■ YOUR OBJECTIVE
Using the comments on water and the ADB in Nepal, answer these questions briefly.
1. In at least how many national daily newspapers should all the agreements be published, according to the first comment?
2. In what country is the struggle that involves the man interviewed on the radio?
3. For how many years is the Melamchi diversion seen as solving the valley's water problem?

The foreigners interest in doing agreement with the government in the transition period is suspious.
They should either wait for an elected government or be transparent on agreements. I suggest them to publish all the agreements in atleast three national daily newspapers for the public to confirm they are not cheating.
Only some good points come in the newspapers and remaining points that are more important are hidden like the Seven Trent agreement in Melanchi issue.
This government can not do any long term agreement that affects the country in a long term.

Ramesh Shrestha

Anonymous said...

Bravo! we don't need ADB if ADB tries to pressure us to do the things that doesnot help Nepal to grow it should be abolished. We are no weaker or dependent people any more. Provided security, Nepalese can invest in big projects themselves.
Keep it up, Hisila!

Anonymous said...

The fight is with wrong not with ADB. The wrong attitudes should be kicked out not the ADB.

Unknown said...

The ABD was started as an economic arm of US foreign policy, although Japan has been able to exert growing control. One of its primary purposes has been privatization and turning over control of local institutions and resources to transnational corporate ownership and control.

Regarding water, local communities are engaged in struggle all over the world against the private international control of water being promoted by Development Banks. In fact, we just interviewed a man involved in such struggle in El Salvador on the radio today, where protestors are facing arrest and long imprisonment. It is impossible for the people of Nepal to turn over ownership of their water to private foreign organizations and at the same time maintain control over it. Furthermore, if solution is sought through foreign financing, access to water will be shifted to higher biddeners, namely foreign corporations. People in Nepal, as elsewhere, will see the result in the form of higher and higher tariffs. Given the experience of municipalities and regions in Mexico, the people of Nepal will eventually find themselves desperately fighting their own national security forces and police, which will have been turned into an arm of enforcement of international corporate interests, backed by what will be a severe, basically colonial, penal code, to get back access to their own desperately needed water.

Finally, even if the water problem is solved presently, the Kathmandu valley population will keep having to divert more and more of the country's water to its heavy and wasteful use, causing an expanding environmental and social crisis in the neighboring riversheds. Even now, the Melamchi diversion is seen as only solving the valley's water problem for 10 years, and after that there are already designs on more distant watersheds, using Melamchi as the conduit.

There has been no talk of conservation, of disciplining the population to use minimal amounts of water (in my visits and living in the valley I have seen very little sense of need to conserve water, and when guests come from the valley to our house in the United States, our water usage jumps from less than 25-50 gallons of water per day for 3 people to 200 to 300 gallons of water).

Also, while all this time has been wasted on the Melamchi, possibiliites for creating alternatives such as rain water collection have been squandered in the name of infeasibility, according to the ABD and local syncophant experts. The real reason that such systems are infeasible is that they are highly decentralized, meaning that they are controlled by the local populace and they require the active participation and organization of the local populace. This would be the basis for real democracy which is anathema for the Development Banks, experts, and politicians, and lessen the possibility for diversion of funds which is anathema for contractors, advisors, experts and politicians.

The question is not where to go to get more and more water, but how to conserve it. Feasibility is not to be over the choice of which water project is to be done, but whether Nepal can indefinitely centralize by building up urban Kathmandu, which has been the future offered it by aid and "development". There are other alternatives, which in the long run not only won't have the inevitable devastating results, but they will make for much more livable and equitable society.

■ PROVIDED DATA
crystal, space group, case, functional, remark, result
Li2B2S5, Cmcm, -, r²SCAN, -, calculated volume deformation potential of the minimum direct band gap -0.93 eV; bulk modulus of elasticity 19.5 GPa
Ca3Au3Zn2, Cmcm, -, r²SCAN, -, Au 5d orbital occupancy per atom 9.8; normalized first moment of the occupied Au 5d projected density of states about EF -4.83 eV; Zn 3d orbital occupancy per atom 10; normalized first moment of the occupied Zn 3d projected density of states about EF -7.53 eV
NaAgIrCl6, P-31c, -, r²SCAN, -, net spin magnetisation including spin-orbit coupling 0.63 μB per formula unit
SrNi2Ir, R-3m, -, r²SCAN, -, ΔHf -0.16 eV/atom
YCo4B4, P4_2/n, -, r²SCAN, -, net magnetization 0.00 μ_B/atom
Tl4Ba3O9, R3, -, HSE06, -, calculated E_gap 0.95 eV
Ba2InGa3Sn4, P-4m2, -, r²SCAN, -, shear elastic modulus 13.4 GPa; modulus of elasticity 36.6 GPa; Poisson's ratio ν 0.36; D_calc 6.29 g/cm^3; bulk modulus of elasticity 44.4 GPa; elastic anisotropy index Aᵁ 5.7
Sr4ZnIr3O12, P-1, -, r²SCAN, -, main component Vzz of the EFG tensor at Zn 0.59 ×10²¹ V/m²; zinc electric field gradient (EFG) asymmetry parameter 0.85; Zn quadrupolar coupling constant CQ (absolute value) 1.74 MHz; maximum zinc nuclear quadrupole resonance (NQR) frequency 0.472 MHz
Ca3Zn8Sn3, Immm, -, r²SCAN, -, density of states at the Fermi energy 0.35 per eV per atom
LaMg6In6, Immm, -, r²SCAN, -, plasma frequency ωp 4.45 eV; square root of the mean-square Fermi velocity 7.56 ×10⁵ m/s; ρ0 × λ 20.0 ×10⁻¹⁶ Ω m²; minimum unscreened plasma frequency 3.92 eV; Drude plasma energy (maximum over directions) 4.90 eV; ρ × λ (best axis) 17.1 ×10⁻¹⁶ Ω m²
Ga3Al4, Immm, -, r²SCAN, -, 450 nm reflectance 93 %; 550 nm reflectance 93 %; 633 nm reflectance 92 %; 650 nm reflectance 92 %
C15H10Br2O, P-1, -, r2SCAN+rVV10, -, cell volume per atom 11.4 A^3/atom
Na4Y3BiS8, R-3m, -, r²SCAN, -, effective hole mass parallel to the ab plane 0.96 m_0; hole eff. mass (c direction) 4.2 m_0
Cs2Mg3GeAs4, C222, -, r2SCAN+rVV10, -, calculated minimum direct band gap 1.10 eV
TmZrSb, I4/mmm, -, r²SCAN, -, 450 nm reflectance 42 %; 550 nm reflectance 42 %; 633 nm reflectance 42 %; 650 nm reflectance 42 %
Y4Mg5, I4/mmm, -, r²SCAN, -, main component Vzz of the EFG tensor at Y -3.33 ×10²¹ V/m²; yttrium electric field gradient (EFG) asymmetry parameter 0.66
La2PdPtSb2, P3m1, -, r2SCAN+rVV10, "metallic, and in good metals electrons carry most of the heat", K/G 2.50; compressional wave velocity 3.93 km s⁻¹; S-wave velocity VS 2.01 km s⁻¹; mean acoustic wave velocity 2.25 km s⁻¹; Debye temperature (ΘD) 229 K; amorphous limit of the lattice thermal conductivity 0.52 W/(m K)
La8RuAl2, C2/m, -, r²SCAN, -, minimum La–Ru interatomic distance 2.72 Å; shortest La–La bond length 3.10 Å; minimum La–Al interatomic distance 3.33 Å
Tl2Sc2SnS6, C2/m, 119Sn Mössbauer spectroscopy, r2SCAN+rVV10, -, isomeric shift of Sn referred to CaSnO3 or SnO2 1.07 mm/s; tin quadrupole splitting Δ 0.19 mm/s; main component Vzz of the EFG tensor at Sn -2.24 ×10²¹ V/m²; tin electric field gradient (EFG) asymmetry parameter 0.34
CaZrWO6, P-31c, -, r²SCAN, -, Zr quadrupolar coupling constant CQ (absolute value) 23.8 MHz; maximum zirconium nuclear quadrupole resonance (NQR) frequency 7.15 MHz; main component Vzz of the EFG tensor at W 5.62 ×10²¹ V/m²; tungsten electric field gradient (EFG) asymmetry parameter 0.00; main component Vzz of the EFG tensor at O 1.23 ×10²¹ V/m²; oxygen electric field gradient (EFG) asymmetry parameter 0.17
Rb3LaU2Te6, C2/m, -, HSE06, -, calculated E_gap 1.42 eV
Mg12Ag2Ga5, C2/m, -, r²SCAN, -, cell volume per atom 20.1 A^3/atom
ScTi2N, Cmmm, -, r²SCAN, -, plasma frequency ωp 3.66 eV; square root of the mean-square Fermi velocity 2.90 ×10⁵ m/s; ρ0 × λ 11.8 ×10⁻¹⁶ Ω m²; minimum unscreened plasma frequency 3.08 eV; Drude plasma energy (maximum over directions) 4.02 eV; ρ × λ (best axis) 10.1 ×10⁻¹⁶ Ω m²
Ni3ZnGa2, P4/mmm, -, r²SCAN, -, real part ε1 of the complex permittivity for 633 nm light -3.3; Im(ε) at 633 nm 9.6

■ ANSWER FOR THIS EXERCISE
1. Three
2. El Salvador
3. 10 years